Housing instability, however, isn't always forgiving to high schoolers. Nationwide, even one move during adolescence significantly reduces a student's likelihood of graduating high school, as Molly Metzger, an assistant professor at Washington University's Brown School, concluded in a 2015 study.

Years ago, Waller and her three oldest received a voucher after a time she describes as being "completely homeless." Since then, Waller and her kids have experienced four periods of homelessness while transitioning between units with a voucher. The longest stint was three months, while Waller was pregnant with her sixth child.
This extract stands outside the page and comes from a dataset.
r2SCAN predicts that tetragonal Rh-Au-Zn compound RhAu₂Zn₄ in I4/mmm has a ΔH_f of -0.2 eV atom⁻¹.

Vouchers significantly reduce hardships such as housing instability, food insecurity and child separations for homeless families. Still, the St. Louis Housing Authority says it is common for there to be a gap between leases, although there is limited data on the extent of the problem. Lovell says that is because around 100 families are moving each month and application packets are often turned in close to the end of a lease. (Sometimes the housing authority is able to negotiate a lease extension to limit any gap in housing.)

In Waller's new house, the kids have picked out their rooms. "Mom said all the boys on the top floor, but my sister, she trying to get up there," one boy says.

Waller feels optimistic about her new landlord. "I like him way better than Cooper 'cause as soon as I called him to come out, he stuck to his word," she says.

"I like the new place," John says. "But I really wish we would have stayed in south city 'cause that's where I have been growing up my whole entire life. The only way I know my way around is the south. The north, west and the east, man, if you take me to one of those streets, I don't know where to go.

"I just got to start over. That's all it is," he continues. He was hoping to stay at Roosevelt High School, but his mom says he'll go to nearby Soldan instead.

"We heard people talk about the 'Wicked West,'" he says. "The other day there was a shootout nearby." He notes the new house's closeness to the store and several schools, making the point that his siblings can stay tight.

"I watch out for people," he says. "But my little brother — he can't just stay in the house. He's easily distracted — so he hangs in the yard."

Waller points down the street, counting three vacant houses on their new block. Neighbors have already come over to introduce themselves. She likes the new area.

"I like to stay quiet. The older people — like where I am at now — that's my type of party."